**Required work:** Nothing but the lines from the one containing "experiment: unstrained CuTlSe2" through the one containing "transverse elastic wave", both included, should be given again, each exactly as written below.

**Data to use:**

Simulation summary

Ti3Ag (#221)
functional: MACE-MPA-0 (machine-learned potential)
mean atomic volume: 17.1 Å3/atom
experiment: Ti3Ag (P4/mmm): volume 17.31 Å³/atom (diffraction)

chalcopyrite CuTlSe2, (001) in-plane biaxial strain of +0.75%
functional: PBE+U
mean atomic volume: 26.8 Å3/atom
experiment: unstrained CuTlSe2 (I-42d): volume 24.81 Å³/atom (diffraction)

TaNbP2 (#25)
functional: PW91
density of states within about 0.2 eV of the Fermi energy: 0.192 states/eV per atom

GaS, sheet, +2.4% biaxial strain in its plane
functional: PBE0
electron affinity (EA): 3.80 eV

ZrTiN2 (P4/mmm)
functional: DFT-PBEsol
mean atomic volume: 10.7 Å3/atom

TaSbS5 (#6)
functional: r2SCAN+rVV10
theoretical minimum direct energy gap: 0.668 eV

Bi3SbTe6, freestanding sheet, in-plane εxx = εyy = -3%
functional: DFT-PBEsol
CBM effective mass: 0.10 mₑ

HfTi2Ta3N6 (Pmm2), +0.75% uniaxial strain along [001]
functional: PW91
density of states within about 0.4 eV of the Fermi energy: 0.419 states/eV per atom

CsRbPb2Br6 (P4/mmm), on the lattice of CsRbPb2I6
functional: DFT-PBEsol
nearest-neighbor distance averaged over all atoms: 3.382 Å
mean bond length between the Br site and its 2 nearest neighbours: 3.128 Å

β-Co
functional: PBE+rVV10L
C12: 182.1 GPa
C44: 152.2 GPa
highest spin moment of any atom: 1.634 μ_B
Poisson's ratio νH in the Hill approximation: 0.295
longitudinal wave speed cL in a polycrystal: 6.315 km s⁻¹
transverse elastic wave velocity in the polycrystal: 3.403 km s⁻¹
experiment: C12 160 GPa (298 K), C44 92 GPa (298 K), Poisson's ratio 0.337 (β (fcc), 298 K); Co (P63/mmc): longitudinal speed of sound 5.88 km/s (293 K), transverse speed of sound 3.1 km/s (293 K); Co (cubic close-packed (fcc), nanocrystalline, Fm-3m): ordered moment 1.8 μB (film, 21.6 nm, for Co, 300 K, SQUID magnetometry)

Ru3Ir (Pmm2), -0.75% biaxial strain in the (010) plane
functional: DFT-r2SCAN
longest center-to-vertex distance in the Ir coordination polyhedron: 2.698 Å
strain component in the direction normal to (010): 0.396 %

hcp Ir (#194)
functional: DFT-PBE
mean atomic volume: 14.5 Å3/atom
experiment: Ir (Fm-3m): volume 14.15 Å³/atom (diffraction)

- baddeleyite-type HfO2, Fe(Hf), charge 0, spin 2, about C1 symmetry, nucleus: O with 1 Fe at 2.06 Å and 3 Hf at 2.17 to 2.42 Å, 2.06 Å from the atom with the most spin: HSE06 (remark: the ground state is unsure) ¹⁷O hyperfine coupling (A_xx + A_yy + A_zz)/3 -4.98 MHz, oxygen-17 anisotropic hyperfine constant b, defined by A∥ = a + 2b 1.48 MHz, quadrupolar coupling constant χ of oxygen-17 -4.08 MHz, asymmetry parameter η 0.16, net spin within the atom's Voronoi cell 0.002 electrons, s contribution to the site's PAW-sphere spin magnetisation 0.002 electrons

**Reply to the exercise:**
experiment: unstrained CuTlSe2 (I-42d): volume 24.81 Å³/atom (diffraction)

TaNbP2 (#25)
functional: PW91
density of states within about 0.2 eV of the Fermi energy: 0.192 states/eV per atom

GaS, sheet, +2.4% biaxial strain in its plane
functional: PBE0
electron affinity (EA): 3.80 eV

ZrTiN2 (P4/mmm)
functional: DFT-PBEsol
mean atomic volume: 10.7 Å3/atom

TaSbS5 (#6)
functional: r2SCAN+rVV10
theoretical minimum direct energy gap: 0.668 eV

Bi3SbTe6, freestanding sheet, in-plane εxx = εyy = -3%
functional: DFT-PBEsol
CBM effective mass: 0.10 mₑ

HfTi2Ta3N6 (Pmm2), +0.75% uniaxial strain along [001]
functional: PW91
density of states within about 0.4 eV of the Fermi energy: 0.419 states/eV per atom

CsRbPb2Br6 (P4/mmm), on the lattice of CsRbPb2I6
functional: DFT-PBEsol
nearest-neighbor distance averaged over all atoms: 3.382 Å
mean bond length between the Br site and its 2 nearest neighbours: 3.128 Å

β-Co
functional: PBE+rVV10L
C12: 182.1 GPa
C44: 152.2 GPa
highest spin moment of any atom: 1.634 μ_B
Poisson's ratio νH in the Hill approximation: 0.295
longitudinal wave speed cL in a polycrystal: 6.315 km s⁻¹
transverse elastic wave velocity in the polycrystal: 3.403 km s⁻¹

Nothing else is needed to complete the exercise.